— Directions —
Would you copy each line of the data below that has "wurtzite"?

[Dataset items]

Simulation summary

crystal & space group & system & theory & remark & work function [eV] & measured \\
\hline
NiCuAl & F-43m & (110) surface, 5.9 Å film & LDA & - & 4.7 & - \\
delta-NbNi₃ & - & (100) face, 8.5 Å film & PBE & - & 4.7 & - \\
Al₂Cu & - & film with its surfaces parallel to the (110) planes, about 12 Å thick, with In for the outermost Al & PBE & - & 4.2 & - \\
AgCuAl & - & film with its surfaces parallel to the (100) planes, about 8 Å thick, with Ni for the outermost Ag & PBE & - & 4.3 & - \\
Au & - & film with its surfaces parallel to the (111) planes, about 7 Å thick, with Pd for the outermost Au & PBEsol & - & 5.4 & - \\
AlScO₃ & P3m1, No. 156 & two-dimensional structure, 2 layers & vdW-DF & doubtful & 8.8 & - \\
C49-TiSi₂ & - & (001) face, 8.9 Å film & LDA & - & 4.7 & TiSi2 (Fddd): work function 4 eV (approximate mid-value of reported values) \\
VO₂ & - & film with its surfaces parallel to the (100) planes, about 9 Å thick, with S for the outermost O & r2SCAN & - & 6.2 & - \\
AgAl₃ & - & film with its surfaces parallel to the (100) planes, about 10 Å thick ({111} on the underlying cubic axes) & LDA & - & 4.3 & - \\
Ca₂PdCd & - & film with its surfaces parallel to the (010) planes, about 8 Å thick (on the ordered crystal's own axes), with Ba for the outermost Ca & rVV10 & - & 2.7 & - \\
rutile-type RhO₂ & - & (100) face, 11.2 Å film & PBE & - & 6.4 & - \\
WC-type NbN & - & (112̄0) face, 8.9 Å film & LDA & - & 4.4 & NbN (phase not stated): work function 3.92 eV \\
TaWGe₂Si₂ & - & film with its surfaces parallel to the (100) planes, about 8 Å thick (on the ordered crystal's own axes), with Pt for the outermost Ge & r²SCAN+SOC & - & 4.8 & - \\
Pt2GeSi & - & (100) film, about 8 Å thick ({110} on the underlying tetragonal axes), with Ta for the outermost Ge & PW91 & - & 4.7 & - \\
Nb & - & (111) face, 6.6 Å film & LDA & - & 3.9 & work function 4.08 eV ((111) face) \\
VSi₂ & Fddd, No. 70 & (001) face, 6.2 Å film & LDA & - & 4.4 & VSi2 (P6222): work function 3.2 eV (298 K) \\
Pb₃SSe₂ & Immm, No. 71 & (100) face, 6.4 Å film & PBEsol & - & 4.4 & - \\
MnCoS₂ & R3̄m, No. 166 & (112̄0) face, 5.3 Å film & LDA & - & 4.9 & - \\
TiCrC₂ & R3̄m, No. 166 & (101̄0) face, 3.4 Å film & PBE & doubtful & 4.0 & - \\
AuCuGe₂ & P3̄m1, No. 164 & (101̄0) face, 13.7 Å film & PBEsol & - & 4.6 & - \\
ordered W₀.₅Mo₀.₅S₁.₅Se₀.₅ & - & substitutional scandium impurity at the molybdenum site (Sc_Mo) in a sheet, 16.7% Sc & PBEsol & doubtful & 5.7 & - \\
anti-CdI2-type CTa₂ & - & (112̄0) face, 7.7 Å film & PBE & - & 3.6 & - \\
ReCrO₆ & - & two-dimensional structure & RPBE & doubtful & 6.4 & - \\
PdZnAl₄ & R3̄m, No. 166 & (112̄0) face, 8.3 Å film & r2SCAN & - & 4.5 & - \\
hexagonal Na₃Bi & P6₃/mmc, No. 194 & (101̄0) face, 14.0 Å film & PBEsol & - & 3.2 & - \\
WSn₂ & P6₂22, No. 180 & (0001) face, 5.0 Å film & PBEsol & - & 4.3 & - \\
LiPd₂Sn & Fm3̄m, No. 225 & (110) face, 6.7 Å film & r2SCAN & - & 4.1 & - \\
NbWS₂Se₂ & - & neutral antisite selenium on the sulfur sublattice (Se_S) (next to 1 Nb and 2 W) in a sheet, 36-atom cell & r2SCAN & doubtful & 5.8 & - \\
WNbO₄ & Cmmm, No. 65 & (010) face, 7.0 Å film & PBE & - & 5.4 & - \\
MoTe2 & - & sheet & PBE & - & 4.5 & - \\
FeCu3 & P4/mmm & (110) surface, 5.4 Å film & PBE & - & 4.5 & - \\
TiGeSi & C2/c, No. 15 & (001) face, 4.3 Å film & PBEsol & - & 4.0 & - \\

Calculated properties

Formula	Space group	Case	experiment	Functional	Remark	Volume [Å³ per atom]
YCd3	Fm-3m	at 3 GPa	YCd3 (Fm-3m) at ambient pressure: volume 25.45 Å³/atom (diffraction)	LDA	-	20.3
ordered In0.875Al0.125As	Pmm2, no. 25	-	-	PET-OMAD-S (machine-learned potential)	-	27.5
Al2Cu2Pd2Au3	P3m1, no. 156	-	-	PBEsol	-	14.8
ZrI4	P2/c, no. 13	-	-	PBE+D3(BJ)	-	39.7
rhombohedral GeSe	R3m, no. 160	-	GeSe (Pnma): volume 22.57 Å³/atom (diffraction)	LDA	-	21.5
CuNiCo	P3m1, no. 156	-	-	SevenNet-0 (machine-learned potential)	-	11.3
PtZrSe4	P-3m1, no. 164	[11-20] axis strained uniaxially by -2%	-	PBE+D3(BJ)	-	22.0
NiPt5Ge2Si2	Cm, no. 8	(001) biaxial strain, ε = -1%	-	SevenNet-l3i5 (machine-learned potential)	-	15.3
SnC	P3m1, no. 156	-	-	PET-OMat-S (machine-learned potential)	-	16.9
TlYBr4	Cmmm, no. 65	[001] axis strained uniaxially by +2.25%	-	PET-OMAD-S (machine-learned potential)	-	37.8
fluorite-type NiSi2	-	-	volume 13.17 Å³/atom (diffraction)	PBEsol	-	13.1
beta-AgI	-	input structure: wurtzite (B4)	volume 34.03 Å³/atom (diffraction)	vdW-DF	-	39.7
Re3B	Cmcm, no. 63	-	volume 12.21 Å³/atom (diffraction)	PBE+rVV10L	-	12.5
CuCoTi2	P4mm, no. 99	-	-	PET-OMat-S (machine-learned potential)	-	13.8
Hg2SSe	P3m1	-	-	revPBE+D3(BJ)	-	27.4
ordered PbHf0.5Ti0.5O3	P4/mmm, no. 123	-	-	SevenNet-0 (machine-learned potential)	-	13.5
wurtzite GaN	-	-	volume 11.52 Å³/atom (diffraction)	PBEsol	-	11.4
MgAl4GeN6	Cm	-	-	PET-OMAD-S (machine-learned potential)	-	10.9
SiGe	C2/c	-	-	GFN1-xTB (tight binding)	-	23.1
CdAu	P-6m2, no. 187	-	CdAu (Pm-3m): volume 18.30 Å³/atom (diffraction)	PBEsol	-	18.3
NiRuGe	P63/mmc, no. 194	-	-	PET-OMat-S (machine-learned potential)	-	13.2
ReK2I6	Fm-3m, no. 225	-	ReK2I6 (Pc): volume 38.75 Å³/atom (295 K, diffraction)	r2SCAN	not the ground state	40.9
Al3Cd5	Amm2, no. 38	(001) biaxial strain, ε = -1%	-	PBEsol	-	19.8
ordered NbW0.5Mo0.5S4	P3m1, no. 156	-	-	r²SCAN+D3(BJ)	-	18.6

DFT (PBEsol) predicts that ordered LiGaSTe0.5Se0.5 [C2] has a reciprocal of the direction-averaged inverse hole effective mass of 0.501 mₑ, a G_Hill of 18.55 GPa, a modulus of elasticity (Hill average) of 48.03 GPa, a maximum zone-centre vibrational frequency of the computational cell of 357.9 cm^-1, a mixing energy relative to LiGaSTe and LiGaSSe in the I212121 structure of 2.557 meV/atom and a νH of 0.295. r2SCAN+rVV10 gives CsPbInCl6 [P312] (-2.4% uniaxial strain along [11-20]) a V/N of 35.8 Å3/atom. GFN1-xTB (tight binding) gives VTi3C4 [I4/mmm] a V/N of 9.3 Å3/atom. hybrid DFT (HSE06) gives Mn8B3C [P422] (remark: doubtful: the cell and its end members may not have kept one structure) a mixing energy relative to Mn2B and Mn2C in the I4/mcm structure of 209.7 meV/atom. DFT (r2SCAN) predicts that Pb3Se4Sn [C2/m] has a V/N of 28.9 Å3/atom. SevenNet-l3i5 (machine-learned potential) predicts that ordered CuIn0.5Ga0.5SeO [Fmm2] has an enthalpy of formation of -0.64 eV per atom. hybrid DFT (HSE06) gives Sr3CuAg2As3 [R32] (-3% biaxial strain in the (10-10) plane) a V/N of 23.5 Å3/atom. DFT (r2SCAN) gives chalcopyrite AgSe2Tl (-0.75% biaxial strain in the (100) plane) a ΔE vs. the undeformed cell of 0.341 meV/atom and a mean in-plane stress σ∥ (positive = tensile) of -0.253 GPa. DFT (r2SCAN) gives N3Ti2Zr [P-6m2] a ρ of 6.121 g/cm^3, an average nearest-neighbor distance ⟨dNN⟩ of 2.167 angstrom, a lattice constant a of 3.020 angstrom, a c-axis lattice parameter of 15.73 angstrom and a ⟨d⟩ from the Ti site to its 6 NNs of 2.153 angstrom. DFT (r2SCAN) predicts that Mo6Ta [R-3m] (+1% biaxial strain in the (0001) plane) has an out-of-plane strain normal to (0001) of -0.942 %. DFT (PBEsol) gives AlLiO6PbSn [R3] an effective mass of electrons of 0.30 mₑ. DFT (r2SCAN) predicts that Ti4As5 [I4/m] has a ρ of 5.612 g/cm^3, an average nearest-neighbor distance ⟨dNN⟩ of 2.549 angstrom, a lattice constant a of 8.072 angstrom, a c-axis lattice parameter of 5.142 angstrom and an average distance from the As site to its first coordination shell of 2.573 angstrom. DFT (r2SCAN) predicts that Al9Nb2Ti [Fmmm] (at 5 GPa) has a longest Ti bond length in the first coordination shell of 2.838 angstrom and a relative volume variation of -3.542 %. hybrid DFT (HSE06) gives BiCu2LaO2Se2 [P4mm] (+1.5% biaxial strain in the (100) plane, other dimensions held) a computed energy gap of 0.83 eV. PET-OMat-S (machine-learned potential) gives Pt2CuIn [I4/mmm] a wavenumber of the lowest-lying optical phonon at the Brillouin zone centre (negative if imaginary) of 88.73 cm^-1. PBEsol+U predicts that GaNaO4Zn2 [I-42m] has a compression modulus of 115 GPa.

— Answer to the exercise —
beta-AgI	-	input structure: wurtzite (B4)	volume 34.03 Å³/atom (diffraction)	vdW-DF	-	39.7
wurtzite GaN	-	-	volume 11.52 Å³/atom (diffraction)	PBEsol	-	11.4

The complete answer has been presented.